Recent retiree Deepak Ahuja, who was Tesla’s chief financial officer for more than seven years, from August 2008 to November 2015, was then called to the rescue. Recall that in 2008 it was he who had saved Tesla from bankruptcy. Should we see a sign on his return? And why all these departures? A working environment loaded with adrenaline and stress? Elon Musk says he sleeps regularly at the Fremont factory in California and says the plant will be running 24 hours a day until the end of June. He reportedly sent an internal e-mail announcing that he would hire an additional 400 people a week from the Fremont and Gigafactory 1 factories – a new decision that may further increase costs, while margins are insufficient and even negative on the Model 3. On May 14, Elon Musk said there was a need for “flattening the management structure” and that he was “undertaking a thorough reorganisation”. It followed the announcement of the temporary departure of Doug Field, senior vice-president of engineering, at a crucial time.

Currently, the CEO of Tesla has still not managed to solve the production problems of Model 3. His company is far from profitable, its over-indebtedness has not been reduced, and the thorny problem of its financing remains.

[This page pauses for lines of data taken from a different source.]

crystal, space group, case, method, remark, result, expt.
Co3Ni4Cu3, "P3m1, #156", -, AM05, -, density of states within about 0.2 eV of the Fermi level 0.943 states/eV per atom; spin polarisation near the Fermi level -57.33 %; largest spin moment on one atom 1.705 μB, -
FePt9, "P-6m2, #187", -, revPBE, -, net magnetic moment 0.38 μB per atom, -
In2GaAlS6, "P-6m2, #187", at 1.5 GPa, PET-MAD-S 1.6 (machine-learned potential), -, volume 20.6 Å³ per atom, -
PbGeSSe, "Pm, #6", on the lattice of SnGeSSe, DFT-LDA, -, calculated smallest direct gap 0.695 eV, -
BiSbO2Te2, "Cmmm, #65", -, PET-OMat-S (machine-learned potential), -, volume 24.3 Å³ per atom, -
beta-quartz SiO2, -, -, WC, -, calculated band gap 5.98 eV, "SiO2 (P3221): optical gap 8.5 eV (the onset of absorption, not the exciton's peak, at 80 K, by optical absorption, on a single crystal)"
Janus SnSSe, -, -, DFT-LDA, -, mean electron effective mass 0.28 electron masses, -
SnSi2O6, C222, -, PBE0, -, calculated band gap 5.89 eV, -
SiGe, P63/mmc, at 2 GPa, DFT (r2SCAN), -, density 4.819 g/cm³; mean distance to the nearest neighbour 2.591 Å; shortest distance from Si to another atom 2.591 Å, -
ordered Mg0.5Zn0.5O, "R-3m, #166", -, mBJ, -, mean electron effective mass 0.39 electron masses, -
ordered Ta0.5Nb0.5N, "Pmmn, #59", at 5 GPa, PET-MAD-S 1.6 (machine-learned potential), -, volume 10.5 Å³ per atom, -
Au2GePSb, "Amm2, #38", -, SevenNet-0 (machine-learned potential), doubtful: it relaxed to a cell whose proportions differ from the given one's by over 8%, lowest optical phonon at the zone centre (negative if imaginary) -28.28 cm⁻¹, -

Cs3LiHfO4 in P21/m, (100) surface
functional: DFT (r2SCAN)
surface energy γ: 0.2 J m-2

Cd2YKTe4 in P-3m1, No. 164
functional: hybrid DFT (HSE06)
calculated VBM–CBM gap: 2.0 eV

AlCuSi2As4 in P-42c, No. 112
functional: DFT (r2SCAN)
calculated minimum direct band gap: 0.64 eV

Ti2BiAgO6 in R3, No. 146
functional: optB86b-vdW
magnetization M: 0.0 μB per atom

CaAl3NO2F12 in R-3m, No. 166
functional: hybrid DFT (HSE06)
calculated VBM–CBM gap: 5.4 eV

CsGaSi7Te12 in P1
functional: hybrid DFT (HSE06)
calculated minimum direct band gap: 2.47 eV
bandgap calculated with spin–orbit coupling (SOC): 2.43 eV
crystallographic density Dx: 3.36 g cm⁻³
energy relative to competing phases: 22 meV/atom

Os3Nb2Zr3 in P63/mcm, No. 193
functional: DFT-PBEsol
volume per atom: 18 Å³/atom

Ag7Mg in Fm-3m, No. 225
functional: revTPSS
heat of formation: -0.1 eV per atom

PbGa2Al2O7 in C2/c
functional: DFT (r2SCAN)
magnetization M: 0.0 μB per atom

Ti2Cu3Na6GeO12 in P-1, No. 2
functional: r2SCAN+U
lowest optical phonon frequency at Γ: 138 cm⁻¹

silicon telluride (Si2Te3) in R-3m, No. 166
functional: r2SCAN+D4
volume per atom: 26 Å³/atom

Rb2Cs4O in I4/mmm, No. 139
functional: DFT (r2SCAN)
volume per atom: 73 Å³/atom

cesium zirconate (Cs2ZrO3) in Cmcm, No. 63, (110) facet
functional: r2SCAN+rVV10
valence band maximum below the vacuum level: 3.4 eV

RhCoFe2(001) slab in Pmma, No. 51
functional: DFT (r2SCAN)
WF: 4.9 eV

Na2CuSb in Cmcm, temperature: 300
functional: r2SCAN+rVV10
largest principal value of the r2SCAN BTE lattice thermal conductivity tensor at 300 K: 1.84 W/(m K)
isotope-pure κph at T = 300 K, averaged over directions (BTE, r2SCAN): 1.53 W/(m K)
τ_4ph⁻¹/τ_tot⁻¹ for heat-carrying modes (r2SCAN-BTE, T = 300 K): 14.4 %
κ-weighted median phonon MFP (r2SCAN, BTE, 300 K): 19.3 nm
κ_lat along the a axis at 300 K from the phonon Boltzmann equation in r2SCAN: 1.39 W/(m K)
b-axis κl at T = 300 K obtained by solving the BTE with the r²SCAN functional: 1.35 W/(m K)

Si5Se6S4 in I-4, No. 82
functional: DFT (r2SCAN)
magnetization M: 0.0 μB per atom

Despite the tremendous communication efforts, the varnish of the invulnerable superhero begins to crumble. As of May 28, shares traded at $278.85. Investors are no longer fooled, but they have a lot to lose. The production results of the Model 3 at end of June 2018, will constitute a serious test for the supposed super-powers of Elon Musk… and may cause the fall of the man who had considered himself to be Iron Man.